In case you hadn’t noticed, the G8 leaders’ summit (http://www.g8summit.go.jp/) was held in Hokkaido, Japan this week. The outcome of the summit was everything we’ve come to expect when the world’s eight most powerful people sit down together, that is, a disappointing anti-climax so massive it’s visible from outer space. An old ladies’ knitting club would have got more done.
After sensitively highlighting the growing crisis of world hunger by enjoying a much-publicised 18-course banquet, Bush, Brown, Merkel, Fukuda, Sarkozy, Medvedev, Harper, and Berlusconi worked off their repast by paying lip service, once again, to climate change. To give them credit, it takes real talent to do that much talking and yet fail to produce so little of anything tangible.

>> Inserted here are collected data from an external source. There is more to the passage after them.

Simulation summary

We ran DFT (PBEsol) on the MgGeN2(11-20) surface in P3m1 (slab thickness = 8.0 Å) and found that its calculated Eg is 0.8 eV. As measured, MgGeN2 (Pna21) has a band gap of 4.28 eV (film, optical transmittance).
When GeHfCl6 in R-3m is calculated with DFT-LDA, the calculated Eg is 2.9 eV.
We ran DFT-LDA on the anti-CdI2-type Ag2F(11-20) surface (slab thickness = 5.9 Å) and found that its calculated Eg is 0.0 eV. Measurements on bulk Ag2F (P-3m1) find a band gap of 0 eV (a metal, no gap).
When the ordered Ga0.5Al0.5As(100) surface in C2 (slab thickness = 8.1 Å) is calculated with DFT-LDA, the calculated Eg is 1.1 eV.
We ran PBE+D4 on Ga3Al2P5 in Cm and found that its calculated Eg is 1.6 eV.
We ran PBE+D3 on HP3-SiS2 and found that its calculated Eg is 3.3 eV.
When spinel In2ZnO4 is calculated with HSE06@PBE, the calculated Eg is 2.9 eV.
We ran r2SCAN meta-GGA on the rock-salt MgTe(001) surface (slab thickness = 17.9 Å) and found that its calculated Eg is 1.1 eV. When bulk MgTe (phase not stated) is measured, the band gap is 3.6 eV.
When rutile-type ZrO2 is calculated with HSE06 hybrid DFT, the calculated Eg is 5.3 eV. Measurements on ZrO2 (phase not stated) find a band gap of 5.8 eV (indirect).
When the ordered Cd0.5Hg0.5Te(11-20) surface in P3m1 (slab thickness = 6.9 Å) is calculated with HSE06 hybrid DFT, the calculated Eg is 2.1 eV.
We ran DFT (PBE) on the orthorhombic MgSiN2(010) surface in Pna21 (slab thickness = 9.7 Å) and found that its calculated Eg is 2.9 eV. In the lab, bulk MgSiN2 (Pna21) shows a band gap of 5.6 eV (X-ray emission and absorption).
When a thin film exposing the (010) face of SnCd2O4 (approximately 10 Å thick) is calculated with GLLB-SC, the calculated Eg is 2.2 eV.
We ran HSE06@PBE on ordered Ga0.6Al0.4As0.8P0.2 in Cm and found that its calculated Eg is 2.0 eV.
We ran DFT (PBEsol) on the B2 SiCo(110) surface (slab thickness = 5.9 Å) and found that its calculated Eg is 0.0 eV.
We ran PBE+D3 on the (101) surface of LiCuS in P42/mmc (12.7 Å film) and found that its calculated Eg is 1.2 eV. In the lab, LiCuS (phase not stated) shows an optical gap of 2.0 eV (assuming indirect transition, sputtered film, optical transmission and reflection).
When an isolated sheet of α-MoCl3 (1L) is calculated with DFT-LDA (remark: doubtful: the gap is so narrow that the bands may be crossed or inverted), the calculated Eg is 0.0 eV.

{"formula": "rock-salt MnO", "sg": "Fm-3m", "xc": "derived from harmonic phonons (r2SCAN+U, with PBE+U's Born charges)", "C_V/V (r2SCAN+U, harmonic, T = 298 K) [MJ/(m³·K)]": 3.25}
{"formula": "gamma-LiFeO2", "xc": "derived from harmonic phonons (r2SCAN+U, with PBEsol+U's Born charges)", "C_V/V (r2SCAN+U, harmonic, T = 298 K) [MJ/(m³·K)]": 3.55}
{"formula": "rhombohedral Li2CuCoO4 (lithium copper cobalt oxide)", "sg": "R-3m", "xc": "derived from harmonic phonons (r2SCAN+U, with PBEsol+U's Born charges)", "C_V/V (r2SCAN+U, harmonic, T = 298 K) [MJ/(m³·K)]": 3.69}
{"formula": "BeNiF6", "sg": "R-3", "xc": "r2SCAN+U", "C_V/V (r2SCAN+U, harmonic, T = 298 K) [MJ/(m³·K)]": 3.46}
{"formula": "monoclinic Li2CrO3 (lithium chromium oxide)", "sg": "C2/c", "xc": "derived from harmonic phonons (r2SCAN+U, with PBEsol+U's Born charges)", "C_V/V (r2SCAN+U, harmonic, T = 298 K) [MJ/(m³·K)]": 2.99}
{"formula": "In2CuNi2", "sg": "P3m1", "xc": "SevenNet-0 (machine-learned potential)", "enthalpy of formation [eV/atom]": -0.09}
{"formula": "Sn4Au2PdCo", "sg": "C2/m", "xc": "PBEsol", "enthalpy of formation [eV/atom]": -0.28}
{"formula": "SnCa2S4", "sg": "Pbam", "xc": "LDA", "remark": "doubtful: it includes the strain energy of another functional's geometry", "enthalpy of formation [eV/atom]": -1.64}
{"formula": "Sn4CdSe5", "sg": "I4/m", "xc": "HSE06", "enthalpy of formation [eV/atom]": -0.43}
{"formula": "Ta3NbAu8", "sg": "Immm", "xc": "HSE06", "enthalpy of formation [eV/atom]": -0.07}
{"formula": "CoFe2Mn2", "sg": "R3m", "xc": "PBEsol", "enthalpy of formation [eV/atom]": 0.04}
{"formula": "AuCuRb2I4Br2", "sg": "Fmmm", "xc": "TPSS", "remark": "doubtful: it includes the strain energy of another functional's geometry", "enthalpy of formation [eV/atom]": -0.79}
{"formula": "TeSe3O8", "sg": "Pm", "xc": "MACE-MPA-0+D3(BJ) (machine-learned potential)", "enthalpy of formation [eV/atom]": -0.99}
{"formula": "Hf4Ta2NbC7", "sg": "C2/m", "xc": "SCAN", "remark": "doubtful: it includes the strain energy of another functional's geometry", "enthalpy of formation [eV/atom]": -0.95}
{"formula": "Al5GaCo6", "sg": "Cmmm", "xc": "r2SCAN", "enthalpy of formation [eV/atom]": -0.48}
{"formula": "MgSr5", "sg": "P-62m", "xc": "r2SCAN", "enthalpy of formation [eV/atom]": 0.05}
{"formula": "Ni3PtFeMn", "sg": "P4mm", "xc": "SOGGA", "remark": "doubtful: it includes the strain energy of another functional's geometry", "enthalpy of formation [eV/atom]": 0.00}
Calculated properties

Q: What does r2SCAN+rVV10 give for monoclinic Sn2GeAs4 in C2/m, monoclinic (treated as non-magnetic)?
A: The calculated direct gap E_g^dir is 0.47 eV.

Task: estimate the r2SCAN+U result for tetragonal CaZn3Fe8O16 in I-42d, tetragonal.
Answer: K_0 176 GPa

## CaAuSb [P6$_3$/mmc, hexagonal], electron carriers
r2SCAN + spin-orbit coupling results
remark: The undoped crystal's own electrons and holes change the coefficient by 10 μV/K or more up to 10²⁰ per cm³ at 300 K, up to 10²⁰ at 600 K and up to 10²¹ at 900 K, and the second set's often at heavier doping and lower temperature too. Those values, of which some even have their sign reversed, hang on the overlap, and on giving electrons and holes the same relaxation time. r2SCAN can close a real gap
(S²σ/τ)_max at T = 300 K: 16 ×10¹⁰ W/(m K² s)
(S²σ/τ)_max at T = 600 K: 49 ×10¹⁰ W/(m K² s)
(S²σ/τ)_max at T = 900 K: 77 ×10¹⁰ W/(m K² s)

## ZrSe$_5$ [Cmcm, orthorhombic], electron carriers
HSE06 + spin-orbit coupling results
maximum power factor divided by relaxation time at 300 K with a Seebeck coefficient magnitude of at least 100 μV/K: 15 ×10¹⁰ W/(m K² s)
maximum power factor divided by relaxation time at 600 K with a Seebeck coefficient magnitude of at least 100 μV/K: 42 ×10¹⁰ W/(m K² s)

Compound  System  Method  Remark  Result
InGaZnO₄ with an amorphous structure  O atom (neighbours Ga at 1.86 Å (which has 3 O), Ga at 1.86 Å (4 O), In at 2.33 Å (5 O), Zn at 2.45 Å (5 O); 2.56 Å from the defect) at an O vacancy (charge +1; the missing O was bonded to 2 In and 1 Ga; nearest metals In at 1.7 Å, Ga at 1.9 Å, In at 2.3 Å, Ga at 3.7 Å and Ga at 3.7 Å)  r²SCAN  not checked against measurements; a learned potential made the glass; this form is never the stable one in HSE06  isotropic ¹⁷O hyperfine coupling -55.6 MHz; principal ¹⁷O hyperfine value (smallest in size) -46.3 MHz; principal ¹⁷O hyperfine value (middle in size) -46.5 MHz; principal ¹⁷O hyperfine value (largest in size) -73.8 MHz
a-SiO₂ slab with 4.1 surface OH per nm²  full inhibitor layer of isopropanol (bound by iPrOH → C3H7O* + H*, opening a bond of the surface), 1.45 nm² surface unit cell, packing density 1.4 molecules/nm²  r2SCAN+rVV10  one more molecule would fit; one patch of a glass that a learned potential made; sensitive to the site; the slab has a lower form; this layer may not form  fraction of the surface covered by the molecules' van der Waals spheres 0.33; diameter of the widest opening 7.3 Å; mean height of the molecules' top atoms above the surface 3.8 Å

Calculated properties

formula; symmetry; system; functional; V/N [Å³/atom]
TiSnTe4; P3m1; +1.5% biaxial strain in the (0001) plane; rVV10; 32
Task: estimate the RPBE on r²SCAN+rVV10 geometries result for a shorted capacitor of polar (Pca21) Hf0.5Zr0.5O2 (001) between Mo(110) electrodes (8 cation planes thick, ordered alloy, bcc Mo strained to fit the film, abrupt single-domain model, polarization counted from cubic fluorite, with 1/6 O removed for each outermost cation at its top interface, polarized toward the top interface) (remark: the same calculation in HSE06 missed its lab check).
Answer: electron Schottky barrier height with polarization pointing away from the interface 1.47 eV, conduction-band offset from the electrode Fermi level (P toward the interface) 1.34 eV, p-type Schottky barrier with polarisation pointing away from the interface 2.69 eV and hole barrier height for polarization directed toward the interface 2.83 eV

Q: What does PBEsol with a finer k-mesh on r²SCAN+rVV10 geometries give for a shorted FeCAP made of (001)-oriented Pca21 Hf<sub>0.5</sub>Zr<sub>0.5</sub>O<sub>2</sub> and W(110) electrodes (8 cation planes thick, ordered alloy, bcc W strained to fit the film, abrupt single-domain model, polarization counted from cubic fluorite, with 1 O removed for each outermost cation at its top interface, polarized away from the top interface) (remark: the same calculation in HSE06 missed its lab check)?
A: The electron Schottky barrier height with polarization pointing away from the interface is 1.27 eV, the conduction-band offset from the electrode Fermi level (P toward the interface) is 1.64 eV, the p-type Schottky barrier with polarisation pointing away from the interface is 2.78 eV and the hole barrier height for polarization directed toward the interface is 2.42 eV.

On the issue of nuclear energy the news is, as with pretty much all the other issues discussed, there is no news. The same old line about the development of nuclear energy contributing to ‘global energy security, while simultaneously reducing harmful air pollution and addressing the climate change challenge’ was rolled out once again as it has been at so many summits before. We’ve debunked, disproved and destroyed these myths so often, we’re almost as tired as they are. Come on G8, give us a fresh challenge!
The magic nuclear 3Ss – non-proliferation safeguards, safety and security – were also mentioned at Hokkaido. They’re very, very, very important, don’t you know? It’s nice to see that they’re being thought about even if they’re not being followed. Despite the G8 ‘underlining the paramount importance’ of the 3Ss, there are still cracks in the concrete bases of reactors, their welding is substandard, and France’s nuclear ‘experts’ Areva have just poured 30,000 litres of radioactive liquid into the Gaffiere and Lauzon rivers in the south of the country.
And that was G8 for another year. You’ll have to dig very deep to find any diamonds in the communiqués. If only they were as rich as the leaders’ banquet. The signatures of the most powerful people on Earth might come in handy. We could forge them on a nuclear energy abolition treaty.